Rather than focusing on what gifts Christmas brings, those who focus on Jesus Christ will remember his gift of resurrection and life for all and seek to succor others as he would do, top LDS leaders said Sunday.

Speaking to thousands in the LDS Conference Center, and tens of thousands on local television during the annual Christmas devotional, President Gordon B. Hinckley of The Church of Jesus Christ of Latter-day Saints said the holiday greeting, "Merry Christmas," may well be replaced with a question about need.

"'Merry' may be the wrong word. More appropriately, we might say, 'It is Christmastime. What can I do to help you? Are your burdens too heavy to carry? Is your sorrow too painful?' This world is full of sorrowful people. Many of them feel totally beaten down. They are sick. They are impoverished. Life seems hopeless. Even at this season they seem oppressed by these feelings."

President Hinckley said he often wonders what a different world it would be "if all people were treated as well as I am. How grateful I am for the kindness of people toward me."

Christmas is the embodiment of that kindness, he said, recalling the words of scripture that lauded Christ's birth with "good tidings of great joy, which shall be to all people. For unto you is born this day in the city of David, a Savior, which is Christ the Lord."

Though some are downtrodden, he said, Christmas is hope through Jesus Christ and his atoning sacrifice for all men.

Standing in the darkness of Shepherds' Field with the lights of Bethlehem in the distance, President Hinckley recalled the Savior's birth and wanted to lift his voice with that of the heavenly host, he said. "May heaven's blessings rest upon us. May the spirit of the Lord radiate from our hearts. May our love increase at this Christmas season. ... May the spirit of the babe of Bethlehem permeate our hearts with added love and peace."

The Conference Center set evoked the spirit of the season, with holiday trees, stained-glass windows, flickering lights and a fireplace setting for music provided by the Mormon Tabernacle Choir and the Orchestra at Temple Square.

President Thomas S. Monson, first counselor in the First Presidency, recalled a boyhood Christmas where giving became more important than receiving. Having told his parents he wished for an electric train — not the wind-up kind — he waited with anticipation to see if Santa made good on that wish.

Pleased to open the gift and admiring the devotion of parents who sacrificed much during the Depression to grant his wish, he prepared to go with his mother to the home of a neighbor boy who also wished for a train, which his mother had purchased. When he found that boy's less-expensive train had an oil tanker car that his did not, he pleaded with her to keep it, knowing the other boy wouldn't miss it. She reluctantly agreed but wasn't happy about it.

When they delivered the train, he watched the boy laugh with delight. "I began to realize just how selfish I had been. Asking my mother to wait for me, I ran home and picked up the oil tanker car, plus an additional car from my more expensive train set. When I returned to the boy's home, I handed him the two cars.

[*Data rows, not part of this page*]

Approximate values from a learned model for materials that may not exist (not calculations).

ML-r²SCAN predicts that DyScF₆ in #225 (remark: 4f levels left out) has a predicted energy gap of 7.59 eV.
ML-r2SCAN+U gives La2CoYO6 in Pccn (remark: without LO-TO splitting) a highest Γ-point phonon frequency of 691 cm^-1.
ML-r2SCAN with HSE06 band edges predicts that a ScFe₂/AlN(101̄0) Schottky contact (remark: this method failed a lab check) has a φ_Bn of 2.67 eV.
ML-r²SCAN predicts that Ac2ZnCuPt in C2/c has an incompressibility of 60 GPa.
ML-r²SCAN gives the a-SiO₂/Mo₃Pb interface (remark: a learned potential made the glass; this method failed a lab check) a gate electrode EWF of 4.18 eV.
ML-r²SCAN gives a Sc₂Pt/ZnO(0001) Schottky contact a γ_int of -5.53 J/m^2.
ML-r²SCAN predicts that La₃Rh₄In in #166 has an E_f of -0.69 eV per atom.
ML-r2SCAN with HSE06 band edges predicts that substitutional Li on the Ni site in NiV₂O₆ (nickel metavanadate) in #41 (in the growth limit that most favours this defect) (remark: further charges may be stable) has a formation energy with the Fermi level at midgap of 0.98 eV.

"The feelings I experienced as I watched his added joy are difficult to describe yet absolutely impossible to forget. I had learned that true happiness comes only by making others happy."

Christmas is a time for "lifting the lives of those who live in loneliness. ... Let it be a time of prayers for peace and for the protection of those who are far from us. Let it be a time for re-examining ourselves and for dedicating our lives to the values that endure."

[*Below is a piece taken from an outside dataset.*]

Properties predicted by machine learning for real and hypothetical materials (not simulated directly):

According to ML-r2SCAN and r2SCAN+rVV10, Bi4 O1 Te7 in P3̄m1 has a static k value of 79. At the ML-r2SCAN+U and HSE06 level, Br6 O5 P1 Ta2 Y1 in P1 shows a static k value of 7.6. According to ML-r2SCANh, La5 Nb3 S20 Ta2 in Pmn2₁ has a static k value of 22.2. At the ML-r2SCAN+U level, Ni2WO5 in P21/c shows a static k value of 15.3. According to ML-r2SCAN and r2SCAN+rVV10, C₄H₁₄Na₂O₉S₄ in Pc has a static k value of 4.62. At the ML-DFT (r2SCAN) level, Ta4MnCoCuGe3Ir3 in P-4 shows a static k value of 33.3. At the ML-r2SCAN and r2SCAN+rVV10 level, W3O2S4 in P3m1 shows a static k value of 10.0. According to ML-DFT (r2SCAN), Hf1 Ni1 O8 V2 in P1̄ has a static k value of 16.7.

* MgS0.625Se0.0625Te0.3125/GaAs interface, coherently strained to (110)-oriented Ge: ML-HSE06 + spin-orbit coupling (remark: this method failed a lab check) valence band discontinuity ΔEv (positive if higher in MgS0.625Se0.0625Te0.3125) -1.0 eV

President Henry B. Eyring, second counselor in the First Presidency, recalled hearing descriptions of the Savior as a boy when in the Salt Lake Tabernacle balcony listening to the music of George Frederick Handel.

"I can remember feeling something in my heart. I was young then. I am older now and I know what that feeling was. It was the Holy ghost, whose companionship I had been offered when I was eight years of age. The spirit confirmed to my heart that the words I heard sung that night, and other words we will hear sung tonight, are true."

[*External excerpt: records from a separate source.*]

Estimates, from a fitted model

# ML-estimated high-frequency relative permittivity; ML-estimated Vickers hardness [GPa]; ML-estimated band gap [eV]; ML-estimated volume modulus [GPa]
Pb3CoNb2O9 (lead cobalt niobium oxide) = 6.0 5.3 2.26 115
AsZn2Bi0.9Dy0.1O6 = 3.9 4.45 3.10 82
P4/nmm FeSe0.92S0.08 = 10 1.92 0.75 32.5
P2/c VNaP2S6 = 5.3 2.14 1.47 23.0
Al0.56In0.03Ga0.41N0.3As0.7 = 8 7.0 1.63 97
Ca2Zn2Fe12S22 = 11 3.26 0.47 73
Ca3Zn6InP7 (calcium zinc indium phosphide) = 10 5.2 1.51 67
I2O11Ru8 = 11 10.4 0.63 171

Output of a DFT surrogate for possibly hypothetical materials

With ML-r2SCAN+rVV10 with HSE06 band edges, we obtain for monolayer MoSe<sub>2</sub> contacted by NbC(100) (remark: this method failed a lab check) an electron Schottky barrier of 0.30 eV.

With ML-r2SCAN+rVV10 with HSE06 band edges, we obtain for monolayer ZrSe<sub>2</sub> contacted by Ta<sub>2</sub>Se (remark: this method failed a lab check) an electron Schottky barrier of 0.21 eV.

Calculations on monolayer MoSi<sub>2</sub>N<sub>4</sub> contacted by Al(111) with ML-r2SCAN+rVV10 with HSE06 band edges (remark: this method failed a lab check) yield an electron Schottky barrier of 0.24 eV.

Calculations on monolayer GaSe contacted by HfSiS with ML-r2SCAN+rVV10 with HSE06 band edges (remark: this method failed a lab check) yield an electron Schottky barrier of 1.40 eV.

Calculations on monolayer WS<sub>2</sub> contacted by TiS<sub>2</sub> with ML-r2SCAN+rVV10 with HSE06 band edges (remark: this method failed a lab check) yield an electron Schottky barrier of 1.90 eV.

Calculations on monolayer BiOCl on ZrTe2 with ML-r2SCAN+rVV10 with HSE06 band edges (remark: this method failed a lab check) yield an electron Schottky barrier of 0.32 eV.

With ML-r2SCAN+rVV10 with HSE06 band edges, we obtain for monolayer SnSe contacted by ZrSiS (remark: this method failed a lab check) an electron Schottky barrier of 1.33 eV.

Calculations on monolayer Sb2Te3 on TaN(110) with ML-r2SCAN+rVV10 with HSE06 band edges (remark: this method failed a lab check) yield an electron Schottky barrier of -0.16 eV.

Surrogate-model predictions for materials that may not exist

At the ML-HSE level, interstitial Te in Ge14Te8S9 (R3m) (remark: further charges may be stable) shows a (+1/0) thermodynamic transition level above the valence band edge of 0.31 eV.
At the ML-HSE level, Zr on Cd's site in MgCd2ZnSe4 (I-4) (remark: further charges may be stable) shows a (+1/0) thermodynamic transition level above the valence band edge of 2.12 eV.
At the ML-DD-RSH-CAM level, Bi vacancy in Sr2MgBi2 (Cmc21) (remark: further charges may be stable) shows a (+1/0) thermodynamic transition level above the valence band edge of 0.99 eV.
According to ML-r2SCAN with HSE06 band edges, S_F in orthorhombic KCaF₃ (Pnma, no. 62) (remark: further charges may be stable) has a (+1/0) thermodynamic transition level above the valence band edge of 3.48 eV.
* Ga3GeNi4 in C2/m: ML-r2SCAN meta-GGA B_0 159 GPa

Christ was sent to Earth as the babe of Bethlehem prophesied in scripture, "the Lamb of God, sent to break the bands of death. He came with the power to bear our sorrows and our grief that he might know how to succor us. And he was born to atone for all of our sins as only he could."

The feeling he had in the Tabernacle that night was faith and hope, he said, "hope that because of him I could follow and serve him and so be born to a newness of spiritual life. Because of the gift of his birth, my heart could be changed to become again like that of a little child, pure and clean."

Though there is darkness and cruelty in the world, "yet there is the light and the love which the Savior has brought and is bringing into millions of heart. We can choose on this Christmas and all the days which will follow to feel that light and love."